# Your instructions:
On every line of the listing, check for "mass"; copy the lines that have it.

# Recorded information:

<<<<

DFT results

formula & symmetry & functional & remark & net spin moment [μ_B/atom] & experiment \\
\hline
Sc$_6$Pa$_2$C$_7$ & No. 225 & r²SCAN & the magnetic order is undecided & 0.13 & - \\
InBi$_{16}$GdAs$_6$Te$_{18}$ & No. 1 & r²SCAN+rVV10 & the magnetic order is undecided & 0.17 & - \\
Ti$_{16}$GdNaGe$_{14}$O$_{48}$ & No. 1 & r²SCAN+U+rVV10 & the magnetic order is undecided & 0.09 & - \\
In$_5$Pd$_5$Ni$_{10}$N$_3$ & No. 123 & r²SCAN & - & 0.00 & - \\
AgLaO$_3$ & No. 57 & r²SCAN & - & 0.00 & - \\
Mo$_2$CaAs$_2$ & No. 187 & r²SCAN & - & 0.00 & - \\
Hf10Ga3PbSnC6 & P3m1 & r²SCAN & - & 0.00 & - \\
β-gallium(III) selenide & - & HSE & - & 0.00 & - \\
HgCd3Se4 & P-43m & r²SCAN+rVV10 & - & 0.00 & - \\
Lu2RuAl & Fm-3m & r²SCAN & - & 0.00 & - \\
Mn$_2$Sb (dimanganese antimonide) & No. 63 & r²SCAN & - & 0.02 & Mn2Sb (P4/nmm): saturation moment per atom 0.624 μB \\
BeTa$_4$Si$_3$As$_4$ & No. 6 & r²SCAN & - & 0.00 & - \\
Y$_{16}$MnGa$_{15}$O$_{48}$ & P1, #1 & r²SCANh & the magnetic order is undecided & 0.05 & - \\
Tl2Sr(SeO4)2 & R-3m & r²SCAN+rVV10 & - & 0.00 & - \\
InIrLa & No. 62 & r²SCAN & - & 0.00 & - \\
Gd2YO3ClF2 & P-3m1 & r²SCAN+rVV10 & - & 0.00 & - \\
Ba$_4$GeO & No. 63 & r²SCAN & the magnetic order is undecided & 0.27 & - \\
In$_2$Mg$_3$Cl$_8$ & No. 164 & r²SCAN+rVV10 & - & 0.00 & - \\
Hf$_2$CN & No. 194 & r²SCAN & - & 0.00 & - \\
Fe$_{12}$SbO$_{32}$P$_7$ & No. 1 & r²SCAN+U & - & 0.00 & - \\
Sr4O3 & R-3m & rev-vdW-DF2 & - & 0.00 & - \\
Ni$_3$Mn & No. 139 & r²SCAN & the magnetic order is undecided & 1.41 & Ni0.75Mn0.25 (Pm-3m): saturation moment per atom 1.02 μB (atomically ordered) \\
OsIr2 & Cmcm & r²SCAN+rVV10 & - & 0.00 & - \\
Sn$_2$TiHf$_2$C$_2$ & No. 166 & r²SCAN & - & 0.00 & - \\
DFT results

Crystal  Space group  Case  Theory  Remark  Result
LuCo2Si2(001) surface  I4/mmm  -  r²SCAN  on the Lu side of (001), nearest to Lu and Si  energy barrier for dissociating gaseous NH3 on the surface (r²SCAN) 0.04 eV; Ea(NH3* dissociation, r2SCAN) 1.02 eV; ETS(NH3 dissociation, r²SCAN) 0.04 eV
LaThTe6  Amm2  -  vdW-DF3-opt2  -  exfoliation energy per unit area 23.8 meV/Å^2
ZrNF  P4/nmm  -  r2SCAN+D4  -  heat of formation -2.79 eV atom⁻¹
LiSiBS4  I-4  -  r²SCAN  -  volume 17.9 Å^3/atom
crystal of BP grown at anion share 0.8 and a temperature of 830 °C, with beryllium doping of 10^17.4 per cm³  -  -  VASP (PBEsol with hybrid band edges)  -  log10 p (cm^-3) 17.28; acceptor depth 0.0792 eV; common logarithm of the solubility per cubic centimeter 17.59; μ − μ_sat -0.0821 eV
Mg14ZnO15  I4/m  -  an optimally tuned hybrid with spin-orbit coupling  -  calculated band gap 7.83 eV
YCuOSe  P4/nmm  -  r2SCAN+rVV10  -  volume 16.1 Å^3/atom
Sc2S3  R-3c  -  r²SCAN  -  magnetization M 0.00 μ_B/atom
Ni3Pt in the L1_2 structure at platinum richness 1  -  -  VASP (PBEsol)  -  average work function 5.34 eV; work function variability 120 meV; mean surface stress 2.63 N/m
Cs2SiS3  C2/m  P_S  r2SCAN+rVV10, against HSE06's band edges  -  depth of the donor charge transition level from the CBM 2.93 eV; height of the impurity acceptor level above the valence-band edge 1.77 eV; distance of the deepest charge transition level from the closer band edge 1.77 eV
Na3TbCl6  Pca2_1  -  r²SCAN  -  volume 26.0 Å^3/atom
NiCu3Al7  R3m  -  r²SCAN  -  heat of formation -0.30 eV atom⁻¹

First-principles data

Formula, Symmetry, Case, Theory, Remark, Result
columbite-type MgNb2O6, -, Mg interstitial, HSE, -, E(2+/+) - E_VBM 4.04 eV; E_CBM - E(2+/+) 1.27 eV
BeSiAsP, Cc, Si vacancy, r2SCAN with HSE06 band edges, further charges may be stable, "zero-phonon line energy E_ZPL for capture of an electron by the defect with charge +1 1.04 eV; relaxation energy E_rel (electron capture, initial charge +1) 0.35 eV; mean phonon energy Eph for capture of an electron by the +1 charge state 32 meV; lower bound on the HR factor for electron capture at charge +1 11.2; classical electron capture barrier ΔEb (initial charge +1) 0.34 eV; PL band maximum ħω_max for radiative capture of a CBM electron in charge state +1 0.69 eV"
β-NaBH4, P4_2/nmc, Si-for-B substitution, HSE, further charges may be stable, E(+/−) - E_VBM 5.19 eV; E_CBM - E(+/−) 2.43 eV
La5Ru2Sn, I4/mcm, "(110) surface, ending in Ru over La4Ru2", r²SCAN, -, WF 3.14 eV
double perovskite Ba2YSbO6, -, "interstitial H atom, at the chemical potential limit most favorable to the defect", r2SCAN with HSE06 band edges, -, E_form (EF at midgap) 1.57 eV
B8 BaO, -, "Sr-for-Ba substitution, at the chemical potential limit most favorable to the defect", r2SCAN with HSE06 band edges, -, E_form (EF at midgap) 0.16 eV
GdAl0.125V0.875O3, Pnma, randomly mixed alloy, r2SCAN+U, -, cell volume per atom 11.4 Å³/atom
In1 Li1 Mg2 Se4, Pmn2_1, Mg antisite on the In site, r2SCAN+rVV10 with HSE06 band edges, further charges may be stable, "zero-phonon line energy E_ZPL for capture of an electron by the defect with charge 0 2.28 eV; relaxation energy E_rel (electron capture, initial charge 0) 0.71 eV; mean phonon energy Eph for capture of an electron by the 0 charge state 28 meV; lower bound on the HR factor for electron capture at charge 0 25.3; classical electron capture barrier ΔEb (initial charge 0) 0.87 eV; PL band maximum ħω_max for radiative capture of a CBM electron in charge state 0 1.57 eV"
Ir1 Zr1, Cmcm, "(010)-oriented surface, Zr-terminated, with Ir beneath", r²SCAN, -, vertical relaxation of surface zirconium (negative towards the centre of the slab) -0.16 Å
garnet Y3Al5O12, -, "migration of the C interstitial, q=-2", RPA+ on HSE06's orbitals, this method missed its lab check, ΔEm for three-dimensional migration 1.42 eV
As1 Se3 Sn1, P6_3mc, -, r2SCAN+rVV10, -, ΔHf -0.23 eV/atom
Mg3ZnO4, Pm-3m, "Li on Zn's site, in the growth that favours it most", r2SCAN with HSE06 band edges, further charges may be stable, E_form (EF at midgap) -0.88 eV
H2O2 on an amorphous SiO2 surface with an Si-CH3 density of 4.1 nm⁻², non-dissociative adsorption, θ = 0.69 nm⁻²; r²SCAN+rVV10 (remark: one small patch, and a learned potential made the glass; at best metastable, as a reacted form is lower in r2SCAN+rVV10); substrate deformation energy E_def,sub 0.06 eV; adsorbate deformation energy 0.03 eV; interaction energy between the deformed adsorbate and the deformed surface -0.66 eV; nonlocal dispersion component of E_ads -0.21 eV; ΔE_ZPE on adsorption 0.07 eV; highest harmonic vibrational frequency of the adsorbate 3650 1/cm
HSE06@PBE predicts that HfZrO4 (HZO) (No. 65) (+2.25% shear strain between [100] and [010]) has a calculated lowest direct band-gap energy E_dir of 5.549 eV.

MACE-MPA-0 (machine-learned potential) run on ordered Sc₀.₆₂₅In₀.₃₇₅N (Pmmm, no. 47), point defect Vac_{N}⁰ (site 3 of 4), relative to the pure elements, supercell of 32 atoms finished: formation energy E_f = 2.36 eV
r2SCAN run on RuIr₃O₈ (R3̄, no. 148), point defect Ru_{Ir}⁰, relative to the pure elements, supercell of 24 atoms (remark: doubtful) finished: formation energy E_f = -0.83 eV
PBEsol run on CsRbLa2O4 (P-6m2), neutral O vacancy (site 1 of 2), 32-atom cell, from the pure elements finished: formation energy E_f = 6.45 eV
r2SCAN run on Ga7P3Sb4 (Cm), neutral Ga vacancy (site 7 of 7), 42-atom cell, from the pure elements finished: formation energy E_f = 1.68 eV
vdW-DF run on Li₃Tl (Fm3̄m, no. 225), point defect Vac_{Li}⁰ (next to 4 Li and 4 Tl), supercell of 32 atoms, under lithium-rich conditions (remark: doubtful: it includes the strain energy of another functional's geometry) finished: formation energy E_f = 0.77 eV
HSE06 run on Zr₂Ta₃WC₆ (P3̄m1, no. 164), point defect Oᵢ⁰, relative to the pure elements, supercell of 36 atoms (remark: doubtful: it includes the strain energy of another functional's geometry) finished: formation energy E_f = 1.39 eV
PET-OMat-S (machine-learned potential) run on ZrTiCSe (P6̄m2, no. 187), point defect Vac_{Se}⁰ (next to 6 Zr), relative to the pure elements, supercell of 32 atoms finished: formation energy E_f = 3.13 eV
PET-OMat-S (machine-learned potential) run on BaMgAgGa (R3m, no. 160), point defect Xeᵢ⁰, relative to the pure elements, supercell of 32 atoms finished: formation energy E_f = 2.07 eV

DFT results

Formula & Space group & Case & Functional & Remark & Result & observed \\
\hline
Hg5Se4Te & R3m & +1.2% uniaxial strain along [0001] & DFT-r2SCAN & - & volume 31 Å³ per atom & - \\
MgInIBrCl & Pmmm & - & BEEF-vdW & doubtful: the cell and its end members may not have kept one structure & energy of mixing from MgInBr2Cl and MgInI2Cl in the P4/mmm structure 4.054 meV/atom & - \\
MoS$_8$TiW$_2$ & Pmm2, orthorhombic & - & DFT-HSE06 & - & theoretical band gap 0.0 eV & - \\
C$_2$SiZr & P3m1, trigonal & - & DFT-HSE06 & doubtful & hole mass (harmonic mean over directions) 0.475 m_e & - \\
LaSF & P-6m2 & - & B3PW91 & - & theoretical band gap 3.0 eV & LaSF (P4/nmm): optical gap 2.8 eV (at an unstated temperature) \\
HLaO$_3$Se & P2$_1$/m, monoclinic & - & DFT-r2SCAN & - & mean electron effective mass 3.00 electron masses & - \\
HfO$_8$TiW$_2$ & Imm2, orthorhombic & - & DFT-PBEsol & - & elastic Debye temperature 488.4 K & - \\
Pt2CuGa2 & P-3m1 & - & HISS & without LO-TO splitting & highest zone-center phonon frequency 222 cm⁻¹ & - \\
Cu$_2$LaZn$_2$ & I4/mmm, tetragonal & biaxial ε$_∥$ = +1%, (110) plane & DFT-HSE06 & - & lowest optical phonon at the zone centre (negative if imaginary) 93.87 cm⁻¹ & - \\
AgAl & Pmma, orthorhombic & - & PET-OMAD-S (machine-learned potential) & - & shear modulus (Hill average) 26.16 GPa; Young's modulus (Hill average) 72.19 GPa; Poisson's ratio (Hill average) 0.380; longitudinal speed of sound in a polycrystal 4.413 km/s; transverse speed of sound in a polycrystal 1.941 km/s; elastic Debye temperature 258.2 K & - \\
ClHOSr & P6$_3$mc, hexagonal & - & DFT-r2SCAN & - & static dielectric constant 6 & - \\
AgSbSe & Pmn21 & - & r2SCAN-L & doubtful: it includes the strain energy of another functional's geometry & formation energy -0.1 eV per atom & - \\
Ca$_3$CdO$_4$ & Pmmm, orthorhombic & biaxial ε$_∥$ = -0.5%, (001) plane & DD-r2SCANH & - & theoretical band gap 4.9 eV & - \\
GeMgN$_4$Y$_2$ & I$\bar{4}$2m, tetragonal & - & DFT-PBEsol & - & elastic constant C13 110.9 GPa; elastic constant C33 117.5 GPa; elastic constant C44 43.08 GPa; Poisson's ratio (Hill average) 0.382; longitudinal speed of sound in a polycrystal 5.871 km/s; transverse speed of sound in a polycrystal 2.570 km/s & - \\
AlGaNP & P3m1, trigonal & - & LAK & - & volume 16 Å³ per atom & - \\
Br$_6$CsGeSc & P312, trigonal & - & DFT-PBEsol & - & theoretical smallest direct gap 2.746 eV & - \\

>>>>
<<<<

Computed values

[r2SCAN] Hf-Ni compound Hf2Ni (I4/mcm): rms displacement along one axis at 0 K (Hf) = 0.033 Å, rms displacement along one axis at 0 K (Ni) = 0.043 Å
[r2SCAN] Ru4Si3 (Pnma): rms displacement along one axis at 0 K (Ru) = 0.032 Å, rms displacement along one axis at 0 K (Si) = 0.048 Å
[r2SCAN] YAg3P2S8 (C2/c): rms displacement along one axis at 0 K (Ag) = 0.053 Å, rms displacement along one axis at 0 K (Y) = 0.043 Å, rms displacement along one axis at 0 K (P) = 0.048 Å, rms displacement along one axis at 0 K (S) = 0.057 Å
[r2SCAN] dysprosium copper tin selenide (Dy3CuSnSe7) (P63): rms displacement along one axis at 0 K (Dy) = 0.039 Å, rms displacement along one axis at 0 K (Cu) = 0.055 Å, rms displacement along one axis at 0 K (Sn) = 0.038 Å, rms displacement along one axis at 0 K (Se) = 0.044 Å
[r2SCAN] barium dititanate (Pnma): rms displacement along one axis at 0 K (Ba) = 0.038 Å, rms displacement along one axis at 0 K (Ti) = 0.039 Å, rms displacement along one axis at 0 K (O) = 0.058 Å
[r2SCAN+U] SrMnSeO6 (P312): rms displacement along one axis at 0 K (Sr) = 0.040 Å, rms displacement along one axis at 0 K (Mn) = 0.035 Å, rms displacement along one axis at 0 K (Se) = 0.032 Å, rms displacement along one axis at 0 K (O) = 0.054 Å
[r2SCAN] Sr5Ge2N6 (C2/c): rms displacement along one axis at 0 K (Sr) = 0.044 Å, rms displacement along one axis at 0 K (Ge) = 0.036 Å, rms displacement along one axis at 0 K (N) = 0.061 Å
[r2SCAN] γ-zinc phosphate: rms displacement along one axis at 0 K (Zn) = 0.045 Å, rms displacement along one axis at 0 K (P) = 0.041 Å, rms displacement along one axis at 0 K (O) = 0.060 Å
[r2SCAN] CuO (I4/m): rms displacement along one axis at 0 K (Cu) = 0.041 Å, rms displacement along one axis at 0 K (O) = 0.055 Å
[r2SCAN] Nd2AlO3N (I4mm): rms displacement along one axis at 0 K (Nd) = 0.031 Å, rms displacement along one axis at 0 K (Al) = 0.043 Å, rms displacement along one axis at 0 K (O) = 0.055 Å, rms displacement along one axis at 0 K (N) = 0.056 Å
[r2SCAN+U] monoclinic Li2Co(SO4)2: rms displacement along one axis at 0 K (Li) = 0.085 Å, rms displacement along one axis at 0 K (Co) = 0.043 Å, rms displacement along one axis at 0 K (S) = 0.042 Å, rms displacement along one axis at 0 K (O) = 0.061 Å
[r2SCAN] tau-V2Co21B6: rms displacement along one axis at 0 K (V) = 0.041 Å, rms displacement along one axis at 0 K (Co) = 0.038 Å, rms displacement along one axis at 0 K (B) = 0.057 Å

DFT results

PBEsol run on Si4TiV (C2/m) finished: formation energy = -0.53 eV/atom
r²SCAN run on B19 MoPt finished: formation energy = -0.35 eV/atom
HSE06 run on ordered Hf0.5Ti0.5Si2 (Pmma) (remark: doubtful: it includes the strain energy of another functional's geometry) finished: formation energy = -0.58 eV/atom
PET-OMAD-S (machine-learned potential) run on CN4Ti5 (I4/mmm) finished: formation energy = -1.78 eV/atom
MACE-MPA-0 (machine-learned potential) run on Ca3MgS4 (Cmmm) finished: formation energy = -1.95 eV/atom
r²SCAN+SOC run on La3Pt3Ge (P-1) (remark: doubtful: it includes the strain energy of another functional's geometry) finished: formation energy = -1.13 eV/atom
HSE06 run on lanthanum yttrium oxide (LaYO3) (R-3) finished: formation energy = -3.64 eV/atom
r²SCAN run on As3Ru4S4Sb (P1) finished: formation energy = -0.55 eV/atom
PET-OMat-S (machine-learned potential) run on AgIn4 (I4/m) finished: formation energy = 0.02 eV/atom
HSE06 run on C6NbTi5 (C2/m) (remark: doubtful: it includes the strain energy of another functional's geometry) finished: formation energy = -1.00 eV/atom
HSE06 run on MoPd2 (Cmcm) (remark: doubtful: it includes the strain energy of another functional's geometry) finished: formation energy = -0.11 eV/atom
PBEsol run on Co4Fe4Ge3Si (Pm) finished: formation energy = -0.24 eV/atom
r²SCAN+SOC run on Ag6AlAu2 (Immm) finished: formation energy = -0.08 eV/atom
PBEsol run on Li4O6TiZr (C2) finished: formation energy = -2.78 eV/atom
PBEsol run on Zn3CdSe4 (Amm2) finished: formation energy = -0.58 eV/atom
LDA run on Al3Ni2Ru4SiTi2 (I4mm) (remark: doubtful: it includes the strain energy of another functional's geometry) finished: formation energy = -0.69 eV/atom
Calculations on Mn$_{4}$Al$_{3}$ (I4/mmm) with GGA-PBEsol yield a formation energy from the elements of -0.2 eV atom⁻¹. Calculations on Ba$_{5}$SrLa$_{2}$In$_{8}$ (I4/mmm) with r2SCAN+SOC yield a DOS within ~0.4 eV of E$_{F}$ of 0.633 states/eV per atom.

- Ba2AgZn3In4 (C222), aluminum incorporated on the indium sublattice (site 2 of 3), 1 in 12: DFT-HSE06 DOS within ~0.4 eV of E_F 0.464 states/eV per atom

>>>>

# Solution:
C$_2$SiZr & P3m1, trigonal & - & DFT-HSE06 & doubtful & hole mass (harmonic mean over directions) 0.475 m_e & - \\
HLaO$_3$Se & P2$_1$/m, monoclinic & - & DFT-r2SCAN & - & mean electron effective mass 3.00 electron masses & - \\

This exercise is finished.